# Tangent to the circle at a given point

1. Jul 17, 2014

### skrat

1. The problem statement, all variables and given/known data
I basically have the radius of the circle and its displacement from the origin, so $(x-p)^2+(y-q)^2=r^2$

And now I need to find a tangent to the circle at a given point $(a,b)$. Or at least the slope of the tangent.

How would one do that?

2. Relevant equations

3. The attempt at a solution

If the circle had its center in the origin, than the slope of the tangent would be easily $-\frac a b$ but I am not sure. If the circle is not in the origin, is the slope than $-\frac{a-p}{b-q}$ or is it not?

2. Jul 17, 2014

### Staff: Mentor

Can you differentiate the circle's equation, then isolate dy/dx on one side of the equals sign?

No. Try sketching the points, you'll soon see that's not a tangent.
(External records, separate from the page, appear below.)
[HSE03] YAgSe2 in #19, (001) slab, 20.4 Å slab: ionization energy = 6.3 eV
[r2SCAN meta-GGA] Pb2HfRuO6 in #87, (100) slab, 5.6 Å slab (remark: doubtful: the run may have ended in a false, metastable or unconverged electronic or spin state): ionization energy = 4.8 eV
[r2SCAN meta-GGA] SrCuSb in P63/mmc, (11-20) surface, 4.5 Å film: ionization energy = 3.9 eV
[HISS] KCuCl2, (11-20)-oriented film, roughly 10 angstroms thick, using the ordered phase's crystallographic axes, outermost potassium atoms replaced by sodium: ionization energy = 7.4 eV
[r2SCAN+SOC] antifluorite dirubidium oxide in #225, (110) slab, 4.7 Å slab: ionization energy = 2.0 eV
[DFT-LDA] NaLi4NBr2 in #166, (11-20) slab, 3.8 Å slab: ionization energy = 3.5 eV
[HSE06 hybrid DFT] Cd2HgSe2Te in #156, (11-20) slab, 4.4 Å slab: ionization energy = 6.0 eV
[r2SCAN+rVV10] scandium tribromide (ScBr3), nanosheet: ionization energy = 7.7 eV
[r2SCAN+D3(BJ)-ATM] CuTa2O6 in P-1, (001) surface, 5.9 Å film (remark: not the ground state): ionization energy = 5.5 eV
[DFT-LDA] Cd4ZnSTe4 in #160, (11-20) slab, 8.9 Å slab: ionization energy = 5.5 eV
[HISS] MgTi3O6 in #148, (11-20) slab, 10.3 Å slab: ionization energy = 5.2 eV
[DFT (PBEsol)] Cd3S2Te in Imm2, (100) surface, 8.5 Å film: ionization energy = 5.7 eV
[PBEsol+D3(BJ)] HgGeSe in #31, (100) slab, 11.6 Å slab: ionization energy = 4.6 eV
[DFT-LDA] SrCa2Te3 in #164, (11-20) slab, 13.6 Å slab: ionization energy = 4.3 eV
[HSE06 hybrid DFT] silicon (Si) in #11, (010) slab, hydrogen-terminated film, 9.6 Å thick: ionization energy = 5.3 eV
[HSE12] SrSeO3 in P21/m, (100) surface, 4.2 Å film: ionization energy = 6.7 eV
[BEEF-vdW] LaCoC2 in #38, (110) slab, 11.8 Å slab: ionization energy = 3.3 eV
[HSE06 hybrid DFT] ScBi2AlO6 in #14, (010) slab, 11.2 Å slab: ionization energy = 6.1 eV
[r2SCAN+rVV10] CrAlF6 in R-3, (11-20) surface, 7.4 Å film: ionization energy = 8.4 eV
[r2SCAN meta-GGA] K2TeBr4I2 in #12, (001) slab, 6.4 Å slab: ionization energy = 6.2 eV
[DFT (PBEsol)] MgMnBi2S4Cl2 in #12, (010) slab, 7.7 Å slab (remark: not the ground state): ionization energy = 5.0 eV
[HISS+SOC] CdZn4Te5 in I-4, (100) surface, 9.7 Å film: ionization energy = 5.9 eV
[optPBE-vdW] CdZn4O5 in #82, (100) slab, 14.7 Å slab: ionization energy = 6.1 eV
[HSEsol] Zn2GeTe4 in #121, (101) slab, 10.6 Å slab: ionization energy = 5.7 eV
[HSE06 hybrid DFT] BaCuAs in #198, (001) slab, 6.6 Å slab: ionization energy = 3.1 eV
[DFT (PBEsol)] Cd4ZnSeTe4 in #8, (010) slab, 6.7 Å slab: ionization energy = 5.3 eV
[r2SCAN meta-GGA] uranium nitride chloride (UNCl) in #129, (100) slab, 3.8 Å slab: ionization energy = 4.2 eV
[r2SCAN+rVV10] Tl2ZrBr6 in #148, nanosheet, 1-layer-thick film: ionization energy = 7.0 eV
[r2SCAN meta-GGA] SnHg3S4 in #121, (100) slab, 12.0 Å slab: ionization energy = 5.1 eV
[DFT (PBEsol)] In2AlAs3 in #44, (010) slab, 12.6 Å slab: ionization energy = 5.0 eV
[HSE06 hybrid DFT] CdZn4S3Se2 in #119, (100) slab, 5.9 Å slab: ionization energy = 6.0 eV
[DFT (PBEsol)] MgZnO2 in #33, (100) slab, 11.3 Å slab: ionization energy = 5.6 eV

Always sketch what you are dealing with!

Last edited: Jul 17, 2014
3. Jul 17, 2014

### skrat

$(x-p)^2+(y-q)^2=r^2$

$2(x-p)dx+2(y-q)dy=0$

$\frac{dy}{dx}=-\frac{x-p}{y-g}$

:D Easy as that!

THANKS

4. Jul 17, 2014

### epenguin

No easier but more elementary you could consider the equation of any line through (a, b). Apart from going through (a, b) what other condition does the problem require the line to satisfy?